Band: Iration with special guest The Green
Date: Sunday, Oct. 11 with doors at 7 p.m.
Venue: Soul Kitchen, 219 Dauphin St., www.soulkitchenmobile.com
Tickets: $18 advance/$20 day of, with VIP meet & greet packages and on-stage seating available. Tickets can be purchased at Soul Kitchen, its website, Mellow Mushroom (both locations) or by calling 1-866-468-7630.
Azalea City denizens felt the rocking reggae dub style of Sublime with Rome at Ten Sixty Five. Now comes Iration, from the same West Coast scene that gave birth to Sublime, Slightly Stoopid, The Dirty Heads and others. Last summer’s Hangout Fest introduced Iration’s smooth reggae sounds to the Gulf Coast. At the time, the band was finishing its latest effort, “Hotting Up.” Now it’s returning to the Gulf Coast for its Mobile debut. In a recent interview, vocalist/guitarist Micah Pueschel offered Lagniappe readers some insight into Iration’s new album as well as its roots in the reggae scene, but a style all its own.
Stephen Centanni: Hangout Fest introduced Iration to the Gulf Coast.

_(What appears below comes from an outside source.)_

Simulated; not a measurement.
{"formula": "CuAlHfS4", "space_group": "Imma", "property": "band gap under pressure", "method": {"name": "r²SCAN, from cells of slightly less and more volume with the shape and atoms relaxed, at 0 K", "program": "dft", "known_error": "In our tests of r²SCAN on nine mostly stiff crystals without moments, the gap's dE/d ln V was on average 1.0 eV from the measured one and its dE/dP 7 meV per GPa, though a soft crystal's error per GPa can be many times that."}, "notes": ["The slopes leave out spin–orbit coupling, which can change them.", "The remaining notes are on the crystal's structure and ground state.", "r²SCAN puts Cu's and Ag's filled d levels too high, so such a compound's gap is typically 0.6 to 1.1 eV too narrow, and can close."], "values": {"gap_slope_with_pressure_meV_per_GPa": -26.5, "gap_slope_with_log_volume_eV": 2.44, "least_direct_gap_slope_with_log_volume_eV": 2.44, "hydrostatic_bulk_modulus_GPa": 92.0}, "structure": {"cell": {"a": 7.129, "b": 7.208, "c": 10.253}, "sites": [["Cu", "4e", 0, 0.25, 0.6332], ["Al", "4c", 0.25, 0.25, 0.25], ["Hf", "4a", 0, 0, 0], ["S", "8h", 0, 0.0218, 0.2481], ["S", "8i", 0.2486, 0.25, 0.0067]], "relaxed_in": "r²SCAN", "starting_structure": "a calculated one from the Alexandria database"}, "ground_state": {"method": "r²SCAN", "program": "dft", "energy_above_hull_meV_per_atom": 40, "band_gap_eV": 0.37, "band_gap_with_spin_orbit_eV": 0.37, "magnetic_order": "none"}, "notes_on_the_results": {"notes": ["With 1% less and more volume (steps of 0.01 in ln V), and the shape and atoms relaxed, the pressure changes by +0.94 and −0.90 GPa, which is a bulk modulus of 92.0 GPa. Each 1% of volume changes a by 0.31%, b by 0.31% and c by 0.38%.", "The r²SCAN gap changes by −25 meV when squeezed and by +24 meV when stretched, so dE/d ln V is 2.44 eV and dE/dP is −26.5 meV per GPa.", "The gap stays direct, so the least direct gap has nearly the same slope."]}, "run_times": {"this_property": ["r²SCAN relaxation in a fixed cell, 6 runs (14 atoms, 144 k-points): from 13 s (1 step) to 31 s (4 steps) on 16 vCPUs (Intel Xeon), summing to 2.1 min.", "r²SCAN single point with band energies, 3 runs (14 atoms, 108 k-points): from 16 s (bands at 18 k-points) to 21 s (bands at 37 k-points) on 4 vCPUs (Intel Xeon), summing to 56 s.", "Together these used 38 vCPU-minutes."]}}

What were your first impressions?
Micah Pueschel: It was really humid and hot, but it was beautiful. Hangout was awesome. We had a great time. It was a really fun festival. It was our first time doing it, and we just had a great time. It was enjoyable.

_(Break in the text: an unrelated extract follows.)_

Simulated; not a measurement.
{"formula": "LaNI", "space_group": "C2/m", "property": "spin–orbit splittings at the band edges", "method": {"name": "r²SCAN with spin–orbit coupling", "program": "dft", "known_error": "In our tests on 11 semiconductors with no atom heavier than tellurium, r²SCAN's split-off energies were typically 5% under the measured ones (in Carrier and Wei, arXiv:cond-mat/0403409), while its gaps are usually too narrow, and its spin splittings have had only one test against measurement (Sakano et al., arXiv:1205.3005)."}, "notes": ["The bands, and so the gap, were made self-consistent with spin–orbit coupling, with no atom moved.", "The crystal has an inversion, which with time reversal keeps every level twofold, so no band's spins are split.", "Coordinates of k are in the reciprocal axes of the conventional cell."], "caution": "The crystal's structure or ground state is in some doubt; see the notes after the results.", "structure": {"cell": {"a": 7.642, "b": 3.951, "c": 10.572, "beta": 92.89}, "sites": [["La", "4i", 0.1459, 0, 0.1255], ["N", "4i", 0.4172, 0, 0.0256], ["I", "4i", 0.1665, 0, 0.6636]], "relaxed_in": "r²SCAN+rVV10", "starting_structure": "a calculated one from the Alexandria database"}, "values": {"r²SCAN_gap_without_the_coupling_eV": 0.85, "r²SCAN_gap_with_the_coupling_eV": 0.85, "valence_top_at": "near k = (0.56, 0.39, 0.22)", "conduction_bottom_at": "zone-boundary point k = (1, 0, −0.5)", "valence_spin_splitting_meV": 0, "valence_spin_splitting_coefficient_α_eV_Å": 0, "conduction_spin_splitting_meV": 0, "conduction_spin_splitting_coefficient_α_eV_Å": 0}, "ground_state": {"method": "r²SCAN+rVV10", "program": "dft", "energy_above_hull_meV_per_atom": 37, "magnetic_order": "none"}, "notes_on_the_results": {"notes": ["Without the coupling, neither edge is a threefold level that lies clear of the other bands, so no split-off energy is given.", "The remaining notes are on the crystal's structure and ground state.", "At its size, the gap in r²SCAN+rVV10 is typically 20 to 40% too narrow, by our tests, and can be under half the real one."]}, "run_times": {"this_property": ["r²SCAN single point, 2 runs (6 atoms): 7 s (60 k-points) and 14 s (240 k-points) on 4 vCPUs (Intel Xeon).", "r²SCAN single point with band energies (6 atoms, 144 k-points, bands at 235 k-points): 10 s on 16 vCPUs (Intel Xeon).", "r²SCAN single point with band energies (6 atoms, 144 k-points, bands at 33 k-points): 12 s on 4 vCPUs (Intel Xeon).", "r²SCAN+SOC single point with band energies (6 atoms, 98 k-points, with a search for the band edges over many further k-points): 6 s on 16 vCPUs (AMD EPYC).", "Together these used 6.5 vCPU-minutes."]}}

Centanni: It seems to me reggae fans are like blues fans. I get the feeling they have pretty strict standards on what makes reggae what it is. You guys have been quite successful on the reggae charts. What do you think about your success with the reggae crowd?
Pueschel: Well, I think our music in particular is not necessarily just reggae music. We’re reggae fans, first and foremost. When we started playing music, we learned by playing traditional roots reggae. So, we know the difference. We’re very aware of that, and we know what we do isn’t that. What I think is great about Iration fans is that they’re just music fans, not necessarily reggae fans only. The people that are strictly reggae fans, if they’re not open to that kind of crossover, then they’re probably going to be like, “This isn’t real reggae.” The people who are open to different styles and experimentation will like it.

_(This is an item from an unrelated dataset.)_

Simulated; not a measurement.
{"formula": "BaLuF5", "space_group": "C2/c", "property": "effective masses", "method": {"name": "r²SCAN without spin–orbit coupling or phonons, as the bare bands' conductivity masses, averaged over each edge's carriers at 300 K", "program": "The DFT code and BoltzTraP2 26.3.1", "known_error": "We have no test on bands as narrow as its holes', whose masses depend strongly on the functional, and whose real carriers often hop as small polarons, while in our tests the electrons' masses of 12 semiconductors were 8% off HSE06's."}, "notes": ["A carrier's mass is the harmonic mean over directions.", "The distance to the next band is the least at one k-point, among the states within 0.1 eV of the edge.", "A density-of-states mass gives the effective density of states at 300 K, and can lie under the conductivity mass where a band isn't parabolic.", "Spin–orbit coupling on its heavy atoms can change the masses markedly.", "r²SCAN puts lutetium's filled 4f level too high, so it may form the valence top here or mix into it, where a real crystal's doesn't.", "Values are capped at 50 mₑ. A heavier mass is only rough, and the interpolation's noise can make it far too light.", "Coordinates of k are in the reciprocal axes of the conventional cell.", "The remaining notes are on the crystal's structure and ground state.", "r²SCAN puts Lu's filled 4f levels above fluorine's 2p band, so a fluoride's gap can be too narrow in r²SCAN. In our tests two Lu fluorides' gaps lay 1.2 to 1.3 eV under those with Y in place of Lu, against 0.2 to 0.3 in HSE06.", "The gap of a halide in r²SCAN is typically 25 to 35% too narrow, by our tests."], "caution": "Some of these results are doubtful; see the notes after them.", "structure": {"cell": {"a": 4.401, "b": 15.986, "c": 5.796, "beta": 92.53}, "sites": [["Ba", "4e", 0, 0.1713, 0.25], ["Lu", "4e", 0, 0.4267, 0.25], ["F", "4e", 0, 0.8832, 0.25], ["F", "8f", 0.0114, 0.3179, 0.013], ["F", "8f", 0.2268, 0.4673, 0.5906]], "relaxed_in": "r²SCAN", "starting_structure": "a guess, made by putting other elements into another crystal's structure, and relaxing or resizing it with learned potentials"}, "values": {"electron_mass_mₑ": 0.59, "electron_masses_by_direction_mₑ": {"along b": 0.56, "at 16° from a": 0.6, "at 16° from the normal to the ab plane": 0.63}, "electron_density_of_states_mass_mₑ": 0.58, "effective_density_of_conduction_states_at_300_K_per_cm3": 1.1e+19, "conduction_bottom_at": "Γ", "distance_to_the_next_conduction_band_eV": 0.61, "hole_mass_mₑ": 31, "hole_masses_by_direction_mₑ": {"at 12° from [10−1]": 19, "at 3° from [101]": 27, "along b": "over 50"}, "hole_density_of_states_mass_mₑ": 21, "effective_density_of_valence_states_at_300_K_per_cm3": 2.4e+21, "valence_top_at": "Γ", "distance_to_the_next_valence_band_eV": 0.0}, "ground_state": {"method": "r²SCAN", "program": "dft", "energy_above_hull_meV_per_atom": 0, "magnetic_order": "none"}, "notes_on_the_results": {"notes": ["Holes, whose edge lies at Γ: 18.8 mₑ at 12° from [10−1], 27.0 at 3° from [101] and 130 along b, with a harmonic mean of 30.6. Their density-of-states mass, with all bands and valleys, is 20.9 mₑ. At the edge's own wavevector, the next band lies 0.06 eV lower. Among the states within 0.1 eV of the edge, that vertical distance falls to zero.", "With spin–orbit coupling the valence top is at a point near k = (0.39, 0.83, −0.17), so the holes' masses may differ from these."]}, "run_times": {"this_property": ["r²SCAN single point with band energies, 5 runs (14 atoms, 48 k-points): from 12 s (bands at 320 k-points) to 20 s (bands at 156 k-points) on 16 vCPUs, summing to 84 s.", "BoltzTraP2, band interpolation and Boltzmann transport (14 atoms, 16 bands, 350 irreducible k-points): 15 s on 4 vCPUs (Intel Xeon).", "Together these used 23 vCPU-minutes."]}}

Centanni: Last time we talked, y’all were in the process of finishing up “Hotting Up.” It’s been online since late summer. Now the CD version is being released. Why did you wait so long to release it in the CD format?
Pueschel: That had a lot to do with the distribution side of things and the way the deal worked out. We were really trying to get the deal done, but we felt we needed to have the digital release before the end of summer. We thought that was a pretty intelligent date to hit. We decided to release the digital album then, and whenever the physical copies can be ready to go, then they’ll be ready. It ended up being a long wait in between. It wasn’t exactly how we wanted it to, but we were glad we were able to get the digital album out.
Centanni: One thing I like to talk to modern bands about is their use of digital distribution outlets and self-distribution using digital music. What do you think about selling CDs? Do you think you’re just getting them for the very few people that still listen to them?
Pueschel: I think that in the United States it might be going in that direction. Around the world, CDs are still a viable way of selling records. This is the first deal we’ve done that’s had worldwide distribution. It is helpful to have CDs in music stores. So, it is still a viable way of selling records, but it’s not real easy in the U.S. anyway.
Centanni: What does “hotting up” mean?
Pueschel: “Hotting up” is a phrase that is exactly what it sounds like. It’s actually a British phrase that is used to say something is livening up or the tension is growing, or things are bubbling up or heating up. It all means the same thing.
Centanni: Your blog described this album as a “progression of your sound” and your “most complete album yet.” To you, what makes this album so progressive and complete?
Pueschel: To me, it comes from the production level and the musicianship. I think we really played our best on this record, and we really nailed the production we wanted. We spent a lot of time and effort getting the drum sounds and the tones in general right for this record, and we really wanted it to sound good. I think we accomplished that. As far as musically progressive, I just think they’re the best and most complete songs I’ve written and we’ve written as a group. I just think we’re better. Over the years, you get better. Ever since the last record, it’s been a little bit of a jumble. We had a band member leave right before the record came out. It threw the whole balance of the album off a little bit. I think this one is more well balanced and the vision we wanted, and we got to see it through.
Centanni: One thing you’ve got on your website are these “Hotting Up” electronic passports for Iration fans to comment and post a picture on how they are hotting up. What is the most interesting passport you’ve seen so far?
Pueschel: Aw man! There’s been some really funny ones. We have a buddy that’s a doctor that posted one from Eastern Europe, and it was like, “Wish we were hotting up more in Eastern Europe, because we’re freezing.” I can’t remember exactly how it went. There have been some really good ones. People go and take it to the max. We get some cool photos from cool places. There have been some that people have posted that are underwater. I love all that stuff.
Centanni: When you hit Mobile, you’ll be fresh on the road for the “Hotting Up Tour.” With the new album in hand, what are you most looking forward to?
Pueschel: I think with this tour, we’re looking forward to getting into markets we’ve never been to before, like Mobile. It’ll be our first time in Mobile. Basically, it’ll be our first or second time in cities like Birmingham and Tulsa and other places we’ve never been before. We’re excited to be able to play in front of a new crowd. We’ve been touring for so long, and we’ve been almost everywhere. There’s only a few places we’ve never been to. So, we’re going to start building those markets like Mobile, where we don’t have the fan base we do in other cities.